Campers, however, could begin showing up as early as Tuesday, and many were finding creative ways to stay busy until the rest of the 20,000 expected festival attendees arrived.
"We were bored outta our minds yesterday," said Travis Johansen, a five-time Sonshiner from Minnetrista, on Wednesday. "But once the festival gets in full swing, it will be harder to meet people and find people."
Last year, Johansen and his friends brought a couch to the festival and signed their names on it with Sharpies. After a while, other festival-goers approached them and asked if they could sign the couch, too. By the end of the festival, the couch was covered in nearly 500 signatures, phone numbers and messages from new friends they had met over the weekend.
They brought the couch back this year and also came with a new one so that they could collect more signatures and meet more people. They also texted everyone who had left their phone number on last year's couch and told them to come back and say hi.
"It was really cool to have it last year," said Alec Marshall, who's been coming to Sonshine from Minnetrista for three years. "Now it's become a tradition."
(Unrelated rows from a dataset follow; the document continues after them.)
Simulation summary

[DFT-r2SCAN] amorphous In-Ga-Zn oxide (In:Ga:Zn = 2:3:1), In atom (neighbours O at 2.11, 2.14, 2.31, 2.41 and 2.57 Å; nearest metal Zn at 3.01 Å; 1.86 Å from the defect) with the most spin in its sphere at an O vacancy (charge +1; the missing O was bonded to 2 In, 1 Ga and 1 Zn; nearest metals In at 1.9 Å, Zn at 2.2 Å, In at 2.4 Å, Ga at 2.6 Å and Ga at 3.7 Å) (remark: a learned potential made the glass; it may ionize in a larger cell; this form is never the stable one in HSE06): atomic s spin population ρ_s in the PAW sphere = 0.185 electrons, atomic p spin population (PAW sphere) = 0.073 electrons, net spin of d character in the atom's projector augmented-wave sphere = 0.000 electrons
[HSE06 on r²SCAN geometries] amorphous indium gallium zinc oxide with an atomic ratio of In:Ga:Zn = 1:4:1, Ga atom (neighbours O at 1.86, 1.92, 1.95, 1.99 and 2.02 Å; nearest metal Ga at 2.83 Å; 2.03 Å from the defect) at an O vacancy (charge +1; the missing O was bonded to 3 Ga; nearest metals Ga at 1.7 Å, Ga at 2.0 Å, Ga at 2.1 Å, Ga at 2.8 Å and Ga at 3.4 Å) (remark: a learned potential made the glass; this form is never the stable one in HSE06): atomic s spin population ρ_s in the PAW sphere = 0.005 electrons, atomic p spin population (PAW sphere) = 0.009 electrons, net spin of d character in the atom's projector augmented-wave sphere = 0.007 electrons
[DFT-r2SCAN] low-density amorphous InGaZnO₄ (4.75 g/cm³), In atom (neighbours O at 2.10, 2.12, 2.13, 2.14 and 2.30 Å; H at 2.18 Å; nearest metal Zn at 2.85 Å; 2.18 Å from the defect) at an O vacancy holding two H (charge +1; as H2; the missing O was bonded to 2 In, 1 Ga and 1 Zn; nearest metals Zn at 2.2 Å, Ga at 2.3 Å, In at 2.6 Å, In at 2.6 Å and Ga at 3.2 Å) (remark: a learned potential made the glass; this form is never the stable one in HSE06): atomic s spin population ρ_s in the PAW sphere = 0.016 electrons, atomic p spin population (PAW sphere) = 0.014 electrons, net spin of d character in the atom's projector augmented-wave sphere = 0.010 electrons
[LAK on r²SCAN geometries] amorphous indium gallium zinc oxide with an atomic ratio of In:Ga:Zn = 4:1:1, In atom (neighbours O at 2.04, 2.07, 2.13 and 2.15 Å; nearest metal Zn at 3.14 Å; 2.51 Å from the defect) at an O vacancy holding one H (charge 0; as H on metal; the missing O was bonded to 1 In and 2 Ga; nearest metals In at 1.9 Å, Zn at 2.0 Å, In at 2.4 Å, In at 2.5 Å and Ga at 3.4 Å) (remark: a learned potential made the glass; the structure isn't a minimum in HSE06; this form is never the stable one in HSE06): atomic s spin population ρ_s in the PAW sphere = -0.003 electrons, atomic p spin population (PAW sphere) = -0.002 electrons, net spin of d character in the atom's projector augmented-wave sphere = 0.005 electrons
[DFT-r2SCAN] amorphous indium gallium zinc oxide with an atomic ratio of In:Ga:Zn = 1:1:2, In atom (neighbours O at 2.07, 2.08, 2.14 and 2.15 Å; nearest metal In at 3.00 Å; 2.8 Å from the defect) at an O vacancy holding one H (charge 0; as H on metal; the missing O was bonded to 3 In and 1 Zn; nearest metals Zn at 1.9 Å, In at 2.2 Å, In at 2.8 Å, In at 3.4 Å and Zn at 3.8 Å) (remark: a learned potential made the glass; this form is never the stable one in HSE06): atomic s spin population ρ_s in the PAW sphere = 0.009 electrons, atomic p spin population (PAW sphere) = 0.021 electrons, net spin of d character in the atom's projector augmented-wave sphere = 0.009 electrons
[DFT-r2SCAN] amorphous gallium-zinc oxide (1:5 Ga:Zn), O atom (neighbours Ga at 1.82 Å (which has 4 O), Zn at 1.95 Å (3 O), Zn at 1.99 Å (4 O); 2.47 Å from the defect) at an O vacancy (charge +1; the missing O was bonded to 1 Ga and 3 Zn; nearest metals Zn at 1.4 Å, Zn at 2.1 Å, Zn at 2.2 Å, Ga at 2.3 Å and Zn at 3.4 Å) (remark: a learned potential made the glass; this form is never the stable one in HSE06): atomic s spin population ρ_s in the PAW sphere = 0.003 electrons, atomic p spin population (PAW sphere) = 0.036 electrons
[LAK on r²SCAN geometries] amorphous In-Ga-Zn oxide (In:Ga:Zn = 3:1:1), O atom (neighbours Ga at 1.90 Å (which has 4 O), In at 2.27 Å (6 O), In at 2.37 Å (4 O), In at 2.40 Å (5 O); 3.03 Å from the defect) at an O vacancy (charge +1; the missing O was bonded to 3 In and 1 Ga; nearest metals In at 1.9 Å, Ga at 2.0 Å, In at 2.7 Å, In at 2.7 Å and In at 3.6 Å) (remark: a learned potential made the glass; this form is never the stable one in HSE06): atomic s spin population ρ_s in the PAW sphere = 0.006 electrons, atomic p spin population (PAW sphere) = 0.060 electrons
[HSE06 on r²SCAN geometries] amorphous indium gallium zinc oxide with an atomic ratio of In:Ga:Zn = 1:3:2, O atom (neighbours Ga at 1.84 Å (which has 4 O), Ga at 1.84 Å (3 O), Ga at 2.03 Å (5 O); 3.23 Å from the defect) at an O vacancy holding one H (charge 0; as H on metal; the missing O was bonded to 2 Ga and 1 Zn; nearest metals Ga at 1.6 Å, Ga at 1.9 Å, Zn at 2.2 Å, Ga at 3.2 Å and Ga at 3.3 Å) (remark: a learned potential made the glass; this form is never the stable one in HSE06): atomic s spin population ρ_s in the PAW sphere = 0.006 electrons, atomic p spin population (PAW sphere) = 0.043 electrons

formula	space group	case	method	remark	result
Ba4ZnO	P4/nmm	-	r2SCAN	the magnetic order is undecided	magnetic moment 0.03 μ_B/atom
Mn2FeRh3	P-3m1	(10-12) surface	r2SCAN	-	surface energy per unit area 2.17 J/m^2
monoclinic Co2PtGe4As2 (010)	P21/c, no. 14	-	r2SCAN	-	surface energy per unit area 1.13 J/m^2
double perovskite Sr2CdWO6	P21/c, no. 14	-	r2SCAN+rVV10	-	mass density 6.97 g/cm3; energy above the convex hull of competing phases -10 meV/atom; atomization energy per atom 5.76 eV per atom
rhombohedral Co3Cu	R-3m, no. 166	-	r2SCAN	-	E_f 0.04 eV per atom
monoclinic Sn2Cl3F5	C2/c, no. 15	-	r2SCAN	-	magnetic moment 0.00 μ_B/atom
monoclinic Hf3Ti3C2N3	Cm, no. 8	Cu as a dilute alloying solute	r2SCAN	-	enthalpy of solution of Cu 2.79 eV; Cu solution enthalpy at saturation 2.89 eV; misfit volume of Cu 10.4 Å³
tetragonal scheelite BiVO4 (001)	I41/a, no. 88	-	r2SCAN+U	-	surface energy per unit area 0.43 J/m^2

Computed values

formula	symmetry	case	method	¹⁷O hyperfine coupling (Axx + Ayy + Azz)/3 [MHz]	b(¹⁷O) in A∥ = a + 2b [MHz]	¹⁷O quadrupolar coupling constant CQ [MHz]	integrated spin magnetization in the atom's Voronoi volume [electrons]
alpha-quartz SiO2	P3221	C on Si's site next to a vacancy of O, charge -1, spin 1/2, about C1 symmetry, nucleus: O with 1 C at 1.38 Å and 1 Si at 1.64 Å, 1.38 Å from the atom with the most spin	PBEsol on HSE06 geometries	-22.2	-13.2	-9.20	0.082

Other groups are also celebrating their own traditions this weekend. A youth group from Calvary Community Church in St. Cloud has been bringing junior high, high school and college students to Sonshine for the past six years. On Wednesday afternoon, they were busy trying to figure out how they would squeeze 60 people in a camping area that could probably only fit half of them comfortably.
"It is gonna be tight," youth director Josh Johnson said with a laugh. "Junior-highers will probably have to squish together a little more."
Johnson said even though the ages in his youth group range from seventh-graders to college seniors, Sonshine offers something for everyone -- from classic Christian to heavy metal.
"(Sonshine) definitely breaks some of those stereotypes about followers of Jesus Christ," Johnson said. "For those who don't know Jesus, they can find the message in the music. And for students that do know Jesus, they get to see thousands of others who also have relationships with Him."
Johansen and his group of friends also said they enjoy meeting people who share their faith. Even though 20,000 people attend the festival, they always feel a sense of community with other Sonshiners, they said.
"Here, you can walk up to a complete stranger and introduce yourself," Johansen said. "People are so generous, and they really help each other out. It's definitely a cool atmosphere."
And if the rain refuses to let up for the rest of the festival?
"Well, then everyone curls up on our couch and sings 'Kumbaya,'" Marshall said, laughing.